> [WHAT YOU NEED TO DO]: According to the blog post on Nagios monitoring for Grid Control, which page does nagios periodically poll?

> [PASSAGE SHOWN]:
Search

Top 60 Oracle Blogs

Recent comments

February 2011

Quis custodiet ipsos custodies-Nagios monitoring for Grid Control

I have a strange problem with my Grid Control 11.10.1.2 Management Server in a Solaris 10 zone. When restarted, the OMS will serve requests fine for about 2 to 4 hours and then “hang”. Checking the Admin Server console I can see that there are stuck threads. The same information is also recorded in the logs.

NB: the really confusing part about Grid Control 11.1 is the use of Weblogic-you thought you knew where the Grid Control logs where? Forget about what you knew about 10.2 and enter a different dimension :)

So to be able to react quicker to a hang of the OMS (or EMGC_OMS1 to be more precise) I set up nagios to periodically poll the login page.

> [EXCERPTED DATA]:
With optB88-vdW, we obtain for CS2 in P42/mnm a bulk modulus B0 of 7 GPa. Calculations on IrNiZn6 in Pmm2, no. 25 with DFT-r2SCAN yield a bulk modulus B0 of 144 GPa. With CHGNet 0.3.0 (machine-learned potential), we obtain for MgCoNi3O8 in R-3m, no. 166 a bulk modulus B0 of 75 GPa. With DFT-r2SCAN, we obtain for WCrPt2 in Cmmm, no. 65 (remark: not the ground state) a bulk modulus B0 of 233 GPa. With PET-MAD-S 1.6 (machine-learned potential), we obtain for MgPd5Al2 in I4/mmm, no. 139 a bulk modulus B0 of 124 GPa. With PET-OMAD-S (machine-learned potential), we obtain for ScAuCd in P4/mmm, no. 123 a bulk modulus B0 of 94 GPa. Calculations on ordered Cd0.875Hg0.125Se0.875Te0.125 in P3m1, no. 156 with Stillinger-Weber (force field) yield a bulk modulus B0 of 51 GPa. With MACE-MPA-0 (machine-learned potential), we obtain for NbWRuNi5 in Pmm2, no. 25 a bulk modulus B0 of 227 GPa. With Stillinger-Weber (force field), we obtain for Cd3Zn5S6Te2 in P3m1 a bulk modulus B0 of 86 GPa. Calculations on delta-hafnium(III) nitride with DFT-HSE06 yield a bulk modulus B0 of 287 GPa. As measured, HfN (Fm-3m) has a bulk modulus of 306 GPa (rock salt). With DFT-r2SCAN, we obtain for Sc4TiAsTe2 in P2/m, no. 10 (remark: not the ground state) a bulk modulus B0 of 59 GPa. With rVV10, we obtain for C17H10N5O8Se4 in P-1 (on the lattice of C17H10N5O8S4) a bulk modulus B0 of 19 GPa.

r²SCAN+rVV10 gives NaPt3In5Ga (P-3m1) a density of 9.17 g/cm³, an energy above competing phases of 58 meV/atom, a cohesive energy of 4.07 eV/atom and a states at Fermi level of 0.42 per eV per atom.
r2SCAN predicts that Co2PtGe4As2 (P2_1/c) has a density of 8.66 g/cm³, an energy above competing phases of 76 meV/atom, a cohesive energy of 4.21 eV/atom and a states at Fermi level of 0.22 per eV per atom.
r2SCAN gives Cu3PSe3S (Pmn21) a density of 5.21 g/cm³, an energy above competing phases of -2 meV/atom and a cohesive energy of 3.45 eV/atom.
r²SCAN+D4 predicts that Sb9Te4 (R-3m) has a density of 6.53 g/cm³, an energy above competing phases of 47 meV/atom and a states at Fermi level of 0.34 per eV per atom.
r²SCAN+rVV10 gives KBa3SbTe2 (Cc) a density of 4.87 g/cm³, an energy above competing phases of 22 meV/atom and a cohesive energy of 3.83 eV/atom.
r2SCAN predicts that the gallium aluminum oxide GaAlO3 (R3c) has a density of 5.32 g/cm³, an energy above competing phases of 15 meV/atom and a cohesive energy of 5.67 eV/atom.
r2SCAN gives KCa3Ni3Ru6P9 (Fmmm) a density of 5.33 g/cm³, an energy above competing phases of 27 meV/atom, a cohesive energy of 4.93 eV/atom and a states at Fermi level of 0.39 per eV per atom.
r2SCAN predicts that Cs2NaYH3F3 (R-3m) has a density of 3.62 g/cm³, an energy above competing phases of 54 meV/atom and a cohesive energy of 3.59 eV/atom.
r²SCAN+rVV10 predicts that Hf4Nb8InSi12Sb8Te4 (Cmmm) has a density of 7.61 g/cm³, an energy above competing phases of 38 meV/atom, a cohesive energy of 5.26 eV/atom and a states at Fermi level of 0.24 per eV per atom.
r2SCAN predicts that the calcium mercury molybdenum oxide CaHgMo2O8 (I-4) has a density of 5.97 g/cm³, an energy above competing phases of 16 meV/atom and a cohesive energy of 5.19 eV/atom.
r²SCAN+rVV10 gives Be3ZnGa4As4Te4 (P222_1) a density of 5.29 g/cm³, an energy above competing phases of 33 meV/atom and a cohesive energy of 3.40 eV/atom.
r2SCAN predicts that KMg6Hf11Cd3ZnB30 (P31m) has a density of 7.15 g/cm³, an energy above competing phases of 59 meV/atom, a cohesive energy of 5.90 eV/atom and a states at Fermi level of 0.12 per eV per atom.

> [WRITTEN ANSWER]: The login page.